ACID Transactions

Programming is about managing data that point to the state of a system. Databases are the right place to store data. So they helped us to build applications pretty easily and to manage the state of systems. But with the nature of the applications, handling the storage is not that easy though, because anything can happen, from failures to concurrency issues. Transactions are the answer to these issues. In this article, we will see a set of properties of database transactions intended to guarantee data validity despite errors, power failures, and other mishaps: ACID.

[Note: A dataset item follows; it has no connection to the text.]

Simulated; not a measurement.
{"formula": "LaRh2Ga2", "space_group": "I4/mmm", "property": "optical response and colour of a metal", "method": {"name": "r²SCAN", "program": "dft", "known_error": "In our tests on 21 metals, its reflectance near 633 nm missed the measured one by 4 percentage points in the median, but by 19 to 28 in copper, TiN and AuAl₂, and in an earlier test by 38 in VN."}, "notes": ["The spectrum is that of independent particles, without local fields or spin–orbit coupling. The free electrons' damping isn't calculated, but taken as 0.1 eV. The transitions between bands are smeared by 0.1 eV, and their lifetimes, which would smooth peaks and dips, are left out.", "A reflectance is a flat surface's at normal incidence, and the colour is that of its mirror reflection in daylight. They and ε are means over polarisations. The film is free-standing and has that mean ε, and the sunlight is AM1.5G. The sphere is far smaller than the wavelength, and a value for a range is a mean over photon energy.", "r²SCAN misplaces the f levels of La, so the transitions from or to them are unreliable.", "The lowest plasmon is taken as the first energy at which ε₁ rises through zero with an ε₂ under 2, or under 5 if that zero is sharp. The strongest peak of energy loss can lie far higher. Over 8 eV ε₁ often grazes zero, so the plasmon can be many eV wide, and another zero could have counted. Its energy hasn't been tested against measurement."], "structure": {"cell": {"a": 4.313, "c": 10.117}, "sites": [["La", "2a", 0, 0, 0], ["Rh", "4d", 0, 0.5, 0.25], ["Ga", "4e", 0, 0, 0.3677]], "relaxed_in": "r²SCAN", "starting_structure": "a calculated one from the Alexandria database"}, "values": {"unscreened_plasma_energy_of_free_electrons_eV": 4.52, "least_unscreened_plasma_energy_over_polarisations_eV": 3.49, "polarisation_of_plasmon_and_onset": "along c", "lowest_plasmon_eV": 13.78, "interband_onset_eV": null, "reflectance_percent": {"450 nm": 49, "550 nm": 54, "633 nm": 54, "650 nm": 55}, "permittivity_at_633_nm": {"ε1": -1.0, "ε2": 21}, "interband_ε2": {"0.5 eV": 42, "0.75 eV": 29, "1 eV": 23, "1.25 eV": 24, "1.5 eV": 23, "2 eV": 21, "3 eV": 9.7, "5 eV": 7.0}, "plasmonic_quality_−ε1/ε2_at_633_nm": 0.05, "colour_CIELAB": {"L*": 78, "a*": -1, "b*": 5, "C*": 5}, "sunlight_absorbed_by_an_opaque_piece_percent": 41, "daylight_through_a_10_nm_film_percent": 26, "width_of_hyperbolic_range_eV": 0.0, "absorption_of_a_small_sphere_in_water_um2_per_um3": {"400 to 700 nm": 20, "700 to 1350 nm": 6.0}, "mean_interband_ε2_from_800_to_2500_nm": 27}, "ground_state": {"method": "r²SCAN", "program": "dft", "energy_above_hull_meV_per_atom": 0, "magnetic_order": "none"}, "notes_on_the_results": {"notes": ["The free electrons' plasma energy is 4.52 eV (3.5 across c and 6.1 along c). The plasmon is given for light polarised along c, where the crystal conducts best. That polarisation's ε₁ first rises through zero at 2.10 eV, but with an ε₂ of 8.0 that is too damped to count as a plasmon. The lowest zero that is sharp, or has little loss, is the plasmon at 13.78 eV.", "For light polarised along c, the ε₂ of the transitions between bands is already over 1 at 0.3 eV, the lowest energy that is looked at, so no onset is given. A clear window, in which it stays under 1 just above the plasmon, is looked for only where the plasmon lies under 5 eV.", "At 633 nm, by axis, ε is −0.53 + 28i across c and −2.1 + 7.8i along c. Depending on the polarisation, it reflects 59% across c and 45% along c, a contrast of 15 points by the unrounded values.", "The absorption of a small sphere of it in water has no strong, clear peak between 0.5 and 5 eV, but rises to 69 μm² per μm³ by 5 eV. The sphere's plasmon needs ε₁ near −3.5 and a small ε₂.", "From 2.10 eV to 4.55 eV, ε₁ is negative for one polarisation and positive for another, and that is the widest of several such stretches. But to count as hyperbolic it has to be larger in size than ε₂ in both, and no such range is 0.05 eV wide. Within that stretch it comes nearest at 3.28 eV, where ε is −2.9 + 9.0i across c and 3.2 + 7.8i along c."]}, "run_times": {"this_property": ["r²SCAN single point with independent-particle optics (5 atoms, 600 k-points, 88 bands, k·p interpolation between the k-points): 50 s on 4 vCPUs (AMD EPYC)."]}}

ACID appeared first in a paper published in the 80s called Principles of transaction-oriented database recovery, Theo Haerder, and Andreas Reuter:

Atomic, Consistency, Isolation, Durability

1. Atomic

Atomic represents something that cannot be split; hence, all the instructions have to be successfully executed, or none of them will execute. For example, a transfer from Alice’s account to Bob’s account fails on updating Bob’s account must do a rollback.

2. Consistency

Consistency refers to the fact that a transaction will bring the database from one valid state to another. Hence a database is initially in a consistent state, and it should remain consistent after every transaction.

3. Isolation

Are you the only user? I don’t think so. So if the multiple transactions are running at the same time, they should not be affected by each other; i.e., the result should be the same as the result obtained if the transactions were running sequentially.

4. Durability

Durability makes sure that the data can be stored without fear of losing it. If a transaction has committed successfully, any written data should remain even in the case of software and hardware failure.

Conclusion

The ACID properties make sure that databases retain their sustainability. These checks ensure the execution of a single entity of work, with consistency each time, isolated from one another, be stored in disks that are checked for durability over time.